The Koi Nation initially claimed DOI’s promulgation of 25 C.F.R. § 292.10(b), and the agency’s application of this regulation in the DOI 2017 Decision to the Koi Nation, resulted in the tribe being treated differently “than other federally recognized tribes,” because § 5123(f) prohibits “making distinctions among those Indian tribes that have attained federal recognition.” See Pl.’s Mem. at 25 (quoting United Houma Nation v. Babbitt, No. CIV. A. 96-2095, 1997 WL 403425, at *7 (D.D.C. July 8, 1997)). The defendants responded that the agency could not have violated § 5123(f) by classifying only some recognized tribes as “restored,” because IGRA’s restored lands exception requires the agency to determine which subset of recognized tribes qualify as tribes “restored to Federal recognition,” 25 U.S.C. § 2719(b)(1)(B)(iii).

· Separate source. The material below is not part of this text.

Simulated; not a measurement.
{"material": "Fm-3m Al(100) on P4/nmm NdSF(001)", "family": "metals on semiconductors and insulators", "design": {"substrate": "NdSF", "film": "Al", "fit": 1}, "method": "One abrupt interface between two stoichiometric slabs in vacuum, at 0 K, with the film strained to the substrate. Indices are on the axes of each space group's standard setting. Each crystal was relaxed beforehand in r²SCAN+rVV10 in VASP. The learned potential PET-MAD ranked its faces and endings, and with D3 chose the arrangement, and but for magnetic metals and some other magnets set the film's thinning and inner displacements and each slab's far face, which DFT holds as they are. r²SCAN+rVV10 in our DFT code (PAW, 480 eV, dipole correction) relaxed up to 6 Å on each side of the interface, and the same atoms of each slab alone, for up to three pairs of endings. The values are those of the pair with the highest work of separation less the cost of its two cuts, which is the potential's less what the bare slabs gain in DFT. Band edges are those of the unstrained bulk crystals in HSE06, plus any spin–orbit shift from r²SCAN in VASP, lined up by the atoms' potentials in each slab's middle, and followed to the interface along any field there.", "check_against_measurements": {"summary": "The barriers were compared with published measurements on 249 pairs, whatever face was measured and with a pair's two barriers related by its measured gap, and were 0.45 eV off for electrons and 0.53 for holes (root mean square), with the largest misses on wide gaps. Their differences between two substrates under one metal beat predicting none, though for electrons only narrowly without the gaps of over 5 eV, but those between two metals on one substrate didn't: they were 0.44 eV off against 0.38, though 70% of those measured at 0.2 eV or more had the right sign. The works were compared with those of 62 pairs, mostly from liquid drops on ceramics or glass and then raised by 28% (the median by which the solid metals' calculated surface energies exceed their liquids' measured surface tensions), and were 0.76 J/m² too high on average, most of all on nitrides, SiC and diamond, and their differences were worse than predicting none (1.04 against 0.54 J/m²). The dipole is unchecked. Where two metals' barriers were calculated to differ by 0.65 eV or more, the measured difference was typically a third of that, so a ranking of metals is the calculation's, and may not hold in real contacts. The 25 electron barriers that were calculated at 0.6 eV or less, with 1.5 eV or more for holes, were 0.5 eV too low on average. About a fifth of the library was added after this comparison: most of its magnets, ordered alloys and semimetals, every crystal of over 24 atoms, and those with Pr, Nd or a noble gas. Eleven electron barriers with those metals, seven of them Cr's, were then 0.77 eV off, or 0.43 without Cr on BN, which was 2.2 eV too low. Three more were stopped unfinished.", "properties": {"electron barrier": {"bar": "missed, with an error in a change of substrate of 0.63 eV, against a bar of 0.40 and 1.31 for predicting no change", "least_change_taken_as_resolved": "0.65 eV"}, "hole barrier": {"bar": "missed, with an error in a change of substrate of 0.80 eV, against a bar of 0.40 and 1.71 for predicting no change", "least_change_taken_as_resolved": "0.8 eV"}}, "failed": {"a barrier's change between two metals on one substrate": "an error of 0.44 eV, against a bar of 0.40 and 0.38 for predicting no change", "work of separation": "an error in a change of 1.04 J/m², against a bar of 0.45 and 0.54 for predicting no change"}}, "warnings": ["The 4f electrons of Nd are held in the core, as for a trivalent atom, by pslibrary's PAW files with an added f projector that was set by agreement with VASP.", "In real NdSF, 4f levels can lie inside this gap, which may then be narrower, and neither code has them.", "Nothing tests how far the two crystals would react in time, or whether this interface could be grown. Other faces, endings or oxygen contents can give very different values."], "caution": "Some of these results are doubtful; see the notes after them.", "substrate": {"formula": "NdSF", "space_group": "P4/nmm", "lattice_lengths_A": [3.932, 3.932, 6.899], "face": "(001)", "cells_in_the_ending": 1, "outer_planes_before_relaxing": "S, Nd at 0.9 Å, F₂ at 2.4 Å", "on_the_relaxed_bare_face": "each element's outermost atom lies at a depth of 0.0 Å for S, 0.9 Å for Nd and 2.5 Å for F", "hse06_gap_eV": 2.05, "r2scan_rvv10_gap_without_spin_orbit_coupling_eV": 1.61, "spin_orbit_coupling_included": true, "bare_ionisation_energy_eV": 6.93, "bare_electron_affinity_eV": 4.87}, "film": {"formula": "Al", "space_group": "Fm-3m", "lattice_lengths_A": [3.978, 3.978, 3.978], "face": "(100)", "cells_in_the_ending": 1, "outer_planes_before_relaxing": "Al, Al at 2.0 Å", "note": "The lattice lengths are the unstrained crystal's, and the bare levels the strained film's.", "bare_work_function_eV": 4.25}, "fit": "2 cells of Al(100) on 1 of NdSF(001), with [010] along [100], in 15.5 Å² and 30 atoms; the film is strained by −1.1% and −1.1% in the plane and +1.4% along its normal", "values": {"electron_barrier_eV": -0.23, "hole_barrier_eV": 2.29, "work_of_separation_J_per_m2": 0.84, "shortest_distance_across_A": 2.41, "interface_dipole_eV": -0.39}, "standard_errors": {"electron_barrier_eV": 0.23, "hole_barrier_eV": 0.23, "interface_dipole_eV": 0.23}, "definitions": {"electron_barrier_eV": "The substrate's conduction edge less the Fermi level.", "hole_barrier_eV": "The Fermi level less the substrate's valence edge.", "work_of_separation_J_per_m2": "The energy to part the interface into two relaxed slabs, with the film still strained.", "shortest_distance_across_A": "The shortest distance between an atom of the substrate and one of the film.", "interface_dipole_eV": "How far joining raises the film's levels against the substrate's, from where a common vacuum level puts them.", "standard_errors": "Rough allowances for tied endings, a field in a slab, charge in r²SCAN's bands or a semimetal's gap on the k-mesh. They aren't statistical, and leave out the method's own error."}, "search": ["the learned potential PET-MAD, with D3's dispersion, relaxed 32 placings, and has a work of separation of 0.88 J/m² for this one", "NdSF ends, before relaxing and in one cell of its face, in S, Nd at 0.9 Å, F₂ at 2.4 Å", "the potential has no spin, and was given La in place of Nd"], "other_endings": [], "bonding": "shortest distance across 2.41 Å (Al–S, the film's atom first); contacts within 1.17 times their covalent radii and 0.7 Å of both atoms' shortest: Al–S 6.5 per nm² at 2.41 Å, Al–Nd 6.5 per nm² at 3.52 Å", "structure": {"cell_A": [[3.932, 0.0, 0.0], [0.0, 3.932, 0.0], [0.0, 0.0, 46.08]], "symbols": "S Nd F F Nd S S Nd F F Nd S S Nd F F Nd S Al Al Al Al Al Al Al Al Al Al Al Al", "substrate_atoms": 18, "positions_from_the_learned_potential_A": [[1.97, 3.93, 7.11], [0.01, 1.96, 8.06], [0.01, 3.93, 9.72], [1.97, 1.96, 9.72], [1.97, 3.93, 11.36], [0.0, 1.97, 12.26], [1.97, 0.0, 14.31], [0.0, 1.97, 15.16], [0.0, 0.0, 16.74], [1.97, 1.97, 16.74], [1.97, 0.0, 18.31], [0.0, 1.97, 19.16], [1.97, 0.0, 21.21], [0.0, 1.96, 22.06], [3.93, 3.93, 23.78], [1.96, 1.96, 23.78], [1.96, 3.93, 25.36], [3.92, 1.96, 26.31], [3.93, 3.93, 38.97], [3.93, 1.96, 36.92], [3.93, 3.93, 34.89], [3.93, 1.96, 32.82], [3.93, 3.93, 30.83], [3.93, 1.96, 28.71], [1.96, 1.96, 38.97], [1.96, 3.93, 36.92], [1.96, 1.96, 34.89], [1.96, 3.93, 32.89], [1.96, 1.96, 30.83], [1.96, 3.93, 28.94]], "relaxed_positions_A": [[1.97, 3.93, 7.11], [0.01, 1.96, 8.06], [0.01, 3.93, 9.72], [1.97, 1.96, 9.72], [1.97, 3.93, 11.36], [0.0, 1.97, 12.26], [1.97, 0.0, 14.31], [0.0, 1.97, 15.16], [0.0, 0.0, 16.74], [1.97, 1.97, 16.74], [1.97, 0.0, 18.31], [0.0, 1.97, 19.16], [1.97, 0.0, 21.21], [-0.0, 1.97, 22.04], [3.93, 3.93, 23.67], [1.96, 1.96, 23.67], [1.96, 3.93, 25.21], [3.93, 1.96, 26.12], [3.93, 3.92, 38.87], [3.93, 1.96, 36.82], [3.93, 3.93, 34.79], [3.93, 1.96, 32.68], [3.93, 3.93, 30.66], [3.93, 1.96, 28.53], [1.96, 1.96, 38.87], [1.96, 3.92, 36.82], [1.96, 1.96, 34.79], [1.96, 3.93, 32.74], [1.96, 1.96, 30.66], [1.96, 3.93, 28.73]], "largest_force_eV_per_A": 0.016}, "notes_on_the_results": {"known_limit": "Against measurements of liquid metals on crystals with a gap, this method's works of separation did worse than predicting no change. They are those of ideal, clean faces, and can be many times the measured ones, above all on diamond, SiC and nitrides. ", "warnings": ["The Fermi level has reached r²SCAN's own conduction band, whose carriers hold it back, so the barriers are less sure. The edges are read just behind the relaxed atoms.", "A negative barrier's size isn't reliable, since the edges were corrected after the charge had settled, and the k-mesh misses the band's extremum. It means that there is little or no barrier, and that the other is about the gap."]}, "run_times": ["structure search with the learned potential PET-MAD and D3 (30 atoms): 68 s on 16 vCPUs (AMD EPYC).", "r²SCAN+rVV10 potentials and edges of a bulk crystal in our DFT code (6 atoms): 4 s on 16 vCPUs (AMD EPYC).", "HSE06 band edges of a bulk crystal in our DFT code (6 atoms): 16 s on 16 vCPUs (AMD EPYC).", "r²SCAN+rVV10 relaxation of a slab in our DFT code, 3 runs (12 to 30 atoms): 26 to 44 s each on 16 vCPUs (AMD EPYC, Intel Xeon).", "r²SCAN+rVV10 single point of a slab in our DFT code, 3 runs (12 to 30 atoms): 6 to 39 s each on 16 vCPUs (AMD EPYC, Intel Xeon)."]}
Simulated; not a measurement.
{"formula": "KCeP4O12", "space_group": "P2_1", "property": "electric field gradients and quadrupole couplings", "method": {"name": "r²SCAN+U (U = 1 eV on Ce)", "program": "dft", "known_error": "In our tests on 74 crystals, none a known magnet or with a U, 83 quadrupole couplings lay typically 10% from the measured ones, but small ones can be far off, and in four salts with nearly degenerate d orbitals Fe's Mössbauer splittings were mostly 1.6 to 3 times too large."}, "notes": ["The gradients are for atoms at rest. Vzz is the tensor's principal value of largest size. A coupling is the size of eQVzz/h, for the isotope's tabulated quadrupole moment Q (Stone, IAEA, INDC(NDS)-0833, 2021). A site's number counts its element's sites in the structure's order.", "Spin–orbit coupling is left out, which can move the gradients at and beside Ce. In our tests it moved some heavy elements' by next to nothing, and Bi's in Bi₂Se₃ by over half.", "The gradients are those of the magnetic state, whose order, uneven filling of the orbitals or slight distortion can give a site a gradient or an asymmetry that the structure's symmetry forbids. Where it makes a site's atoms differ, the largest is given. An NQR line leaves out the hyperfine field of that order, which would split it.", "The remaining notes are on the crystal's structure and ground state.", "In our tests on UO₂, CeO₂ and CeF₃, the gap in r²SCAN+U was about 1 to 3 eV too narrow (against the measured gaps in Chen and Kaltsoyannis, J. Phys. Chem. C 126, 11426, 2022; Lukens et al., Chemical Science, 2023; and Itoh et al., Journal of Luminescence, 2009).", "r²SCAN+U can choose the wrong magnetic order, or give one to a crystal that really has none."], "caution": "Some of these results are doubtful; see the notes after them.", "values": {"sites": {"K": {"Vzz_1e21_V_per_m2": 2.14, "asymmetry": 0.73, "Vzz_axis": "at 75° to its shortest bond (to O)", "isotope": "39K", "quadrupole_coupling_size_MHz": 3.12, "highest_NQR_line_MHz": 1.7}, "Ce": {"Vzz_1e21_V_per_m2": null}, "P1": {"Vzz_1e21_V_per_m2": -6.64, "asymmetry": 0.5}, "P2": {"Vzz_1e21_V_per_m2": -7.79, "asymmetry": 0.58}, "P3": {"Vzz_1e21_V_per_m2": -7.84, "asymmetry": 0.71}, "P4": {"Vzz_1e21_V_per_m2": -7.05, "asymmetry": 0.45}, "O1": {"Vzz_1e21_V_per_m2": 8.26, "asymmetry": 0.22, "isotope": "17O", "quadrupole_coupling_size_MHz": 5.11, "highest_NQR_line_MHz": 1.52}, "O2": {"Vzz_1e21_V_per_m2": 13.5, "asymmetry": 0.44, "isotope": "17O", "quadrupole_coupling_size_MHz": 8.35, "highest_NQR_line_MHz": 2.42}, "O3": {"Vzz_1e21_V_per_m2": 8.71, "asymmetry": 0.2, "isotope": "17O", "quadrupole_coupling_size_MHz": 5.39, "highest_NQR_line_MHz": 1.6}, "O4": {"Vzz_1e21_V_per_m2": 8.51, "asymmetry": 0.17, "isotope": "17O", "quadrupole_coupling_size_MHz": 5.27, "highest_NQR_line_MHz": 1.57}, "O5": {"Vzz_1e21_V_per_m2": 8.4, "asymmetry": 0.41, "isotope": "17O", "quadrupole_coupling_size_MHz": 5.2, "highest_NQR_line_MHz": 1.51}, "O6": {"Vzz_1e21_V_per_m2": 13.8, "asymmetry": 0.31, "isotope": "17O", "quadrupole_coupling_size_MHz": 8.56, "highest_NQR_line_MHz": 2.52}, "O7": {"Vzz_1e21_V_per_m2": 8.3, "asymmetry": 0.22, "isotope": "17O", "quadrupole_coupling_size_MHz": 5.14, "highest_NQR_line_MHz": 1.53}, "O8": {"Vzz_1e21_V_per_m2": 13.6, "asymmetry": 0.37, "isotope": "17O", "quadrupole_coupling_size_MHz": 8.42, "highest_NQR_line_MHz": 2.46}, "O9": {"Vzz_1e21_V_per_m2": 8.7, "asymmetry": 0.22, "isotope": "17O", "quadrupole_coupling_size_MHz": 5.38, "highest_NQR_line_MHz": 1.6}, "O10": {"Vzz_1e21_V_per_m2": 8.7, "asymmetry": 0.25, "isotope": "17O", "quadrupole_coupling_size_MHz": 5.38, "highest_NQR_line_MHz": 1.6}, "O11": {"Vzz_1e21_V_per_m2": 8.19, "asymmetry": 0.12, "isotope": "17O", "quadrupole_coupling_size_MHz": 5.07, "highest_NQR_line_MHz": 1.52}, "O12": {"Vzz_1e21_V_per_m2": 14.4, "asymmetry": 0.33, "isotope": "17O", "quadrupole_coupling_size_MHz": 8.88, "highest_NQR_line_MHz": 2.61}}}, "structure": {"cell": {"a": 7.316, "b": 8.547, "c": 8.06, "beta": 91.94}, "sites": [["K", "2a", 0.2304, 0.0027, 0.2797], ["Ce", "2a", 0.2658, 0.6853, 0.7592], ["P", "2a", 0.0665, 0.0628, 0.8984], ["P", "2a", 0.1216, 0.4316, 0.3978], ["P", "2a", 0.3981, 0.2618, 0.8934], ["P", "2a", 0.4993, 0.0374, 0.6193], ["O", "2a", 0.0384, 0.2786, 0.3503], ["O", "2a", 0.0437, 0.5662, 0.2758], ["O", "2a", 0.0625, 0.5959, 0.9666], ["O", "2a", 0.1086, 0.4888, 0.5711], ["O", "2a", 0.1843, 0.9225, 0.925], ["O", "2a", 0.1877, 0.2155, 0.8676], ["O", "2a", 0.3309, 0.9394, 0.6115], ["O", "2a", 0.3306, 0.424, 0.3467], ["O", "2a", 0.4189, 0.4203, 0.8208], ["O", "2a", 0.4584, 0.2324, 0.0694], ["O", "2a", 0.4691, 0.6397, 0.5269], ["O", "2a", 0.4901, 0.638, 0.2139]], "relaxed_in": "r²SCAN+U (U = 1 eV on Ce)", "starting_structure": "a calculated one from the Materials Project"}, "ground_state": {"method": "r²SCAN+U", "program": "dft", "energy_above_hull_meV_per_atom": 0, "magnetic_order": "ferromagnetic", "kind_of_order_is_decided_in_this_method": false}, "notes_on_the_results": {"notes": ["In 10²¹ V/m², Vzz comes out as −4.73 (asymmetry 0.86) at Ce. That isn't given as a value, since the f shell may be partly filled, and this calculation can't be relied on for which of its orbitals are filled.", "Where the asymmetry is near 1, Vzz's sign and axis say little.", "The remaining notes are on the crystal's structure and ground state.", "The magnetic order is undecided, since the lowest states are too close to rank with confidence.", "The electrons with a U may settle in several states, and this is the lowest that a search found in this cell."]}, "run_times": {"this_property": ["r²SCAN+U single point with electric field gradients (36 atoms, 90 k-points, spin-polarised): 2.3 min on 16 vCPUs (AMD EPYC)."]}}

Defs.’ Opp’n at 26. These arguments need not be addressed because the Koi Nation clarified in its opposition that the tribe is not claiming all recognized tribes have an equal right to be classified as a “restored” tribe under IGRA’s restored lands exception. Pl.’s Opp’n at 15.

20

The defendants caution that creating a class of restored tribes for the Grand Traverse Band, the Ione Band, and the Koi Nation would grant superior gaming rights for these tribes, in violation of 25 U.S.C. § 5123(f). Defs.’ Reply at 6. Since the Grand Traverse Band and Ione Band are already deemed restored, the defendants’ concern about including the Koi Nation as a restored tribe, pursuant to § 5123(f)’s privileges and immunities clause, appears over-blown since this new class of purportedly “preferred” tribes is a class that already exists. Moreover, the defendants’ characterization ignores the central purpose of the restored lands exception to create parity among recognized tribes by “help[ing] to ensure ‘that tribes lacking reservations when [the statute] was enacted are not disadvantaged relative to more established ones.’ ” Chaudhuri, 887 F.3d at 503 (quoting City of Roseville, 348 F.3d at 1030).

21

Relatedly, the Koi Nation claims that the explanation in DOI’s 2017 Decision is arbitrary and capricious, in violation of the APA. Compl. ¶¶ 1–116, 117, 124 (Count IV). As support for this claim, the Koi Nation argues the challenged decision should be vacated for: (1) failing adequately to consider the tribe’s treatment as terminated for a half-century, Pl.’s Mem. at 22–23 (citing State Farm, 463 U.S. at 43); (2) relying on irrelevant factors, such as the mechanism by which the Koi Nation attained recognition again, Pl.’s Mem. at 23 (citing Lubow v. U.S. Dep’t of State, 783 F.3d 877, 887 (D.C. Cir. 2015)); and (3) treating the Koi Nation differently than similarly situated tribes, id. (citing Muwekma, 708 F.3d at 216). This claim has merit, for the reasons discussed supra in Parts III.C–E, but need not be resolved here since the case is decided on alternative grounds.